**PROBLEM DESCRIPTION:**
Copy out every line of the data that follows, exactly.

Stored entries:
>>

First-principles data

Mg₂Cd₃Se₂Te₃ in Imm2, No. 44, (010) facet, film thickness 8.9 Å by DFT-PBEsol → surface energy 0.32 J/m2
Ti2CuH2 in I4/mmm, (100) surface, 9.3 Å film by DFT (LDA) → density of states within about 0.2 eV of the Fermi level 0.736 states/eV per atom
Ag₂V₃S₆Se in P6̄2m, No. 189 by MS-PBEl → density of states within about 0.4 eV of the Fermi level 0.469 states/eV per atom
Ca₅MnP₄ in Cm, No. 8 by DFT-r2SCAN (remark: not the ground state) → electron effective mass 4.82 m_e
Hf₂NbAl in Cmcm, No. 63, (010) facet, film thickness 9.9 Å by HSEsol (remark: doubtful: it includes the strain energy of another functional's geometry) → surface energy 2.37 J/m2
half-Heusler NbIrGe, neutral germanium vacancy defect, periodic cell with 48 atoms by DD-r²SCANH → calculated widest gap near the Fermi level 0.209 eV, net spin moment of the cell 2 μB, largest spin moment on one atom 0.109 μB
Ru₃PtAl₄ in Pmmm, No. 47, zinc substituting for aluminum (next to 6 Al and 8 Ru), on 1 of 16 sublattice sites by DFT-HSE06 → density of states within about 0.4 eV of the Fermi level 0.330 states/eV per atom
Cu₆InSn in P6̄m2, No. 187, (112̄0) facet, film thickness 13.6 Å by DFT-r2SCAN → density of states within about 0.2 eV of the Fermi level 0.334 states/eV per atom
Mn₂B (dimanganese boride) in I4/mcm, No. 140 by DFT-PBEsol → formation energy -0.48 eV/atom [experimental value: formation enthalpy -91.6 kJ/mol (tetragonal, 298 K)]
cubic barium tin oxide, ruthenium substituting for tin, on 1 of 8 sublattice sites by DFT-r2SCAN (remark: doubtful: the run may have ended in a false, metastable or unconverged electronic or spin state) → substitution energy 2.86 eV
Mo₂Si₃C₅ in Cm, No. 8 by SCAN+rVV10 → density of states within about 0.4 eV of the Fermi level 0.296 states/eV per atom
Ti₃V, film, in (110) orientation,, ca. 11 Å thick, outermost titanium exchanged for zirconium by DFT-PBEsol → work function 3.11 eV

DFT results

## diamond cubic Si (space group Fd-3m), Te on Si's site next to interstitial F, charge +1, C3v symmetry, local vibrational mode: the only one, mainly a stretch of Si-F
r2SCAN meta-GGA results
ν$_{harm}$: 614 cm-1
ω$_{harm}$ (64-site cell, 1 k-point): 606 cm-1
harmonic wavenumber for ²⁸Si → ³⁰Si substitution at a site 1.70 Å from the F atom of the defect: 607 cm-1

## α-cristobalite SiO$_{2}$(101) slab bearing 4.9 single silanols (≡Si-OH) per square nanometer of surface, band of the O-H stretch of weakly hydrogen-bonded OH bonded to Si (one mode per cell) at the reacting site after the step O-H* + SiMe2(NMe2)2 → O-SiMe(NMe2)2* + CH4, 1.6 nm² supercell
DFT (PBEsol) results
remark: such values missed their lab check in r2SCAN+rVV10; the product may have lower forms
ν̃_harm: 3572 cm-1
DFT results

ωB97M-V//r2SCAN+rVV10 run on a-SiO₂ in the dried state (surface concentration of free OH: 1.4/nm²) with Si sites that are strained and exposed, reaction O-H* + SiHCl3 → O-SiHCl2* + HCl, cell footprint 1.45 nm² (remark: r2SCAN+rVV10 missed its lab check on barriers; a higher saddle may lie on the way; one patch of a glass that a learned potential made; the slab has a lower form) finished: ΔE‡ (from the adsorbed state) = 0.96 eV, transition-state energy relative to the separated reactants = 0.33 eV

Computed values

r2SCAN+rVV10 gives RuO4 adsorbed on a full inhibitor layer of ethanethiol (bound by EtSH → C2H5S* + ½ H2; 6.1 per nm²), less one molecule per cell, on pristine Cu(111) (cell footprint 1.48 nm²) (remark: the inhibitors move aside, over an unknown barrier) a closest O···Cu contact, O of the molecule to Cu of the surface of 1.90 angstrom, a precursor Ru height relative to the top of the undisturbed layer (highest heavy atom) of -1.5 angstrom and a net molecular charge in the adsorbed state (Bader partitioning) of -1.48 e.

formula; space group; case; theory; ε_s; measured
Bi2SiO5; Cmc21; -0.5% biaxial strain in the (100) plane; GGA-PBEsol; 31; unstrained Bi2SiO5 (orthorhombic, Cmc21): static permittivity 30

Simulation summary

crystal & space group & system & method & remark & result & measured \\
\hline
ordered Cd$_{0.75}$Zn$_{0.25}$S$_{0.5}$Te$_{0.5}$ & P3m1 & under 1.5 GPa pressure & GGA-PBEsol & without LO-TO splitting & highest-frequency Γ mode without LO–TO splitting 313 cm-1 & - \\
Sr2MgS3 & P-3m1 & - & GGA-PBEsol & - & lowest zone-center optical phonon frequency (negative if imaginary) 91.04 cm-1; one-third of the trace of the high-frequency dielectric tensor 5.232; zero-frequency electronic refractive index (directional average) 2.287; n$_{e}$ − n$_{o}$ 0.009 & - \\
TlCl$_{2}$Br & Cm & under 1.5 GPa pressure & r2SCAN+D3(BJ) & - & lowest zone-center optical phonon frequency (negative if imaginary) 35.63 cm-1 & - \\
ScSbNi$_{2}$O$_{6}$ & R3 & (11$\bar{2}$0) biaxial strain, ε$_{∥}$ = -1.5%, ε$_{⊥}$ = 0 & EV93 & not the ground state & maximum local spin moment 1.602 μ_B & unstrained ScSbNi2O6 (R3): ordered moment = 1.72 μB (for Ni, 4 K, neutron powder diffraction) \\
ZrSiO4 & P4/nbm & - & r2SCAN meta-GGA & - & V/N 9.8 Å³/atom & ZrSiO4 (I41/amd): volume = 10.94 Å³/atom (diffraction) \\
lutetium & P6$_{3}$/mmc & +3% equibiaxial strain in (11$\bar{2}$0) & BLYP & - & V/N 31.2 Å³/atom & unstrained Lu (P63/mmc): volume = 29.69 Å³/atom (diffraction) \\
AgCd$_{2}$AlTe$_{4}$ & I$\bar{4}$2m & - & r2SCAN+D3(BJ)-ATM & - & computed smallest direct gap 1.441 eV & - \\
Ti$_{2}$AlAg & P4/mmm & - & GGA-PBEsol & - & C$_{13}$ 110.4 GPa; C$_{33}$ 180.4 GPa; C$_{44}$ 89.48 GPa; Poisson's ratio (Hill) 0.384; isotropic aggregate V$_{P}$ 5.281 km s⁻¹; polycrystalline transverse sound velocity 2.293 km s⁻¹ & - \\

<<

**ANSWER SPACE:**
First-principles data

Mg₂Cd₃Se₂Te₃ in Imm2, No. 44, (010) facet, film thickness 8.9 Å by DFT-PBEsol → surface energy 0.32 J/m2
Ti2CuH2 in I4/mmm, (100) surface, 9.3 Å film by DFT (LDA) → density of states within about 0.2 eV of the Fermi level 0.736 states/eV per atom
Ag₂V₃S₆Se in P6̄2m, No. 189 by MS-PBEl → density of states within about 0.4 eV of the Fermi level 0.469 states/eV per atom
Ca₅MnP₄ in Cm, No. 8 by DFT-r2SCAN (remark: not the ground state) → electron effective mass 4.82 m_e
Hf₂NbAl in Cmcm, No. 63, (010) facet, film thickness 9.9 Å by HSEsol (remark: doubtful: it includes the strain energy of another functional's geometry) → surface energy 2.37 J/m2
half-Heusler NbIrGe, neutral germanium vacancy defect, periodic cell with 48 atoms by DD-r²SCANH → calculated widest gap near the Fermi level 0.209 eV, net spin moment of the cell 2 μB, largest spin moment on one atom 0.109 μB
Ru₃PtAl₄ in Pmmm, No. 47, zinc substituting for aluminum (next to 6 Al and 8 Ru), on 1 of 16 sublattice sites by DFT-HSE06 → density of states within about 0.4 eV of the Fermi level 0.330 states/eV per atom
Cu₆InSn in P6̄m2, No. 187, (112̄0) facet, film thickness 13.6 Å by DFT-r2SCAN → density of states within about 0.2 eV of the Fermi level 0.334 states/eV per atom
Mn₂B (dimanganese boride) in I4/mcm, No. 140 by DFT-PBEsol → formation energy -0.48 eV/atom [experimental value: formation enthalpy -91.6 kJ/mol (tetragonal, 298 K)]
cubic barium tin oxide, ruthenium substituting for tin, on 1 of 8 sublattice sites by DFT-r2SCAN (remark: doubtful: the run may have ended in a false, metastable or unconverged electronic or spin state) → substitution energy 2.86 eV
Mo₂Si₃C₅ in Cm, No. 8 by SCAN+rVV10 → density of states within about 0.4 eV of the Fermi level 0.296 states/eV per atom
Ti₃V, film, in (110) orientation,, ca. 11 Å thick, outermost titanium exchanged for zirconium by DFT-PBEsol → work function 3.11 eV

DFT results

## diamond cubic Si (space group Fd-3m), Te on Si's site next to interstitial F, charge +1, C3v symmetry, local vibrational mode: the only one, mainly a stretch of Si-F
r2SCAN meta-GGA results
ν$_{harm}$: 614 cm-1
ω$_{harm}$ (64-site cell, 1 k-point): 606 cm-1
harmonic wavenumber for ²⁸Si → ³⁰Si substitution at a site 1.70 Å from the F atom of the defect: 607 cm-1

## α-cristobalite SiO$_{2}$(101) slab bearing 4.9 single silanols (≡Si-OH) per square nanometer of surface, band of the O-H stretch of weakly hydrogen-bonded OH bonded to Si (one mode per cell) at the reacting site after the step O-H* + SiMe2(NMe2)2 → O-SiMe(NMe2)2* + CH4, 1.6 nm² supercell
DFT (PBEsol) results
remark: such values missed their lab check in r2SCAN+rVV10; the product may have lower forms
ν̃_harm: 3572 cm-1
DFT results

ωB97M-V//r2SCAN+rVV10 run on a-SiO₂ in the dried state (surface concentration of free OH: 1.4/nm²) with Si sites that are strained and exposed, reaction O-H* + SiHCl3 → O-SiHCl2* + HCl, cell footprint 1.45 nm² (remark: r2SCAN+rVV10 missed its lab check on barriers; a higher saddle may lie on the way; one patch of a glass that a learned potential made; the slab has a lower form) finished: ΔE‡ (from the adsorbed state) = 0.96 eV, transition-state energy relative to the separated reactants = 0.33 eV

Computed values

r2SCAN+rVV10 gives RuO4 adsorbed on a full inhibitor layer of ethanethiol (bound by EtSH → C2H5S* + ½ H2; 6.1 per nm²), less one molecule per cell, on pristine Cu(111) (cell footprint 1.48 nm²) (remark: the inhibitors move aside, over an unknown barrier) a closest O···Cu contact, O of the molecule to Cu of the surface of 1.90 angstrom, a precursor Ru height relative to the top of the undisturbed layer (highest heavy atom) of -1.5 angstrom and a net molecular charge in the adsorbed state (Bader partitioning) of -1.48 e.

formula; space group; case; theory; ε_s; measured
Bi2SiO5; Cmc21; -0.5% biaxial strain in the (100) plane; GGA-PBEsol; 31; unstrained Bi2SiO5 (orthorhombic, Cmc21): static permittivity 30

Simulation summary

crystal & space group & system & method & remark & result & measured \\
\hline
ordered Cd$_{0.75}$Zn$_{0.25}$S$_{0.5}$Te$_{0.5}$ & P3m1 & under 1.5 GPa pressure & GGA-PBEsol & without LO-TO splitting & highest-frequency Γ mode without LO–TO splitting 313 cm-1 & - \\
Sr2MgS3 & P-3m1 & - & GGA-PBEsol & - & lowest zone-center optical phonon frequency (negative if imaginary) 91.04 cm-1; one-third of the trace of the high-frequency dielectric tensor 5.232; zero-frequency electronic refractive index (directional average) 2.287; n$_{e}$ − n$_{o}$ 0.009 & - \\
TlCl$_{2}$Br & Cm & under 1.5 GPa pressure & r2SCAN+D3(BJ) & - & lowest zone-center optical phonon frequency (negative if imaginary) 35.63 cm-1 & - \\
ScSbNi$_{2}$O$_{6}$ & R3 & (11$\bar{2}$0) biaxial strain, ε$_{∥}$ = -1.5%, ε$_{⊥}$ = 0 & EV93 & not the ground state & maximum local spin moment 1.602 μ_B & unstrained ScSbNi2O6 (R3): ordered moment = 1.72 μB (for Ni, 4 K, neutron powder diffraction) \\
ZrSiO4 & P4/nbm & - & r2SCAN meta-GGA & - & V/N 9.8 Å³/atom & ZrSiO4 (I41/amd): volume = 10.94 Å³/atom (diffraction) \\
lutetium & P6$_{3}$/mmc & +3% equibiaxial strain in (11$\bar{2}$0) & BLYP & - & V/N 31.2 Å³/atom & unstrained Lu (P63/mmc): volume = 29.69 Å³/atom (diffraction) \\
AgCd$_{2}$AlTe$_{4}$ & I$\bar{4}$2m & - & r2SCAN+D3(BJ)-ATM & - & computed smallest direct gap 1.441 eV & - \\
Ti$_{2}$AlAg & P4/mmm & - & GGA-PBEsol & - & C$_{13}$ 110.4 GPa; C$_{33}$ 180.4 GPa; C$_{44}$ 89.48 GPa; Poisson's ratio (Hill) 0.384; isotropic aggregate V$_{P}$ 5.281 km s⁻¹; polycrystalline transverse sound velocity 2.293 km s⁻¹ & - \\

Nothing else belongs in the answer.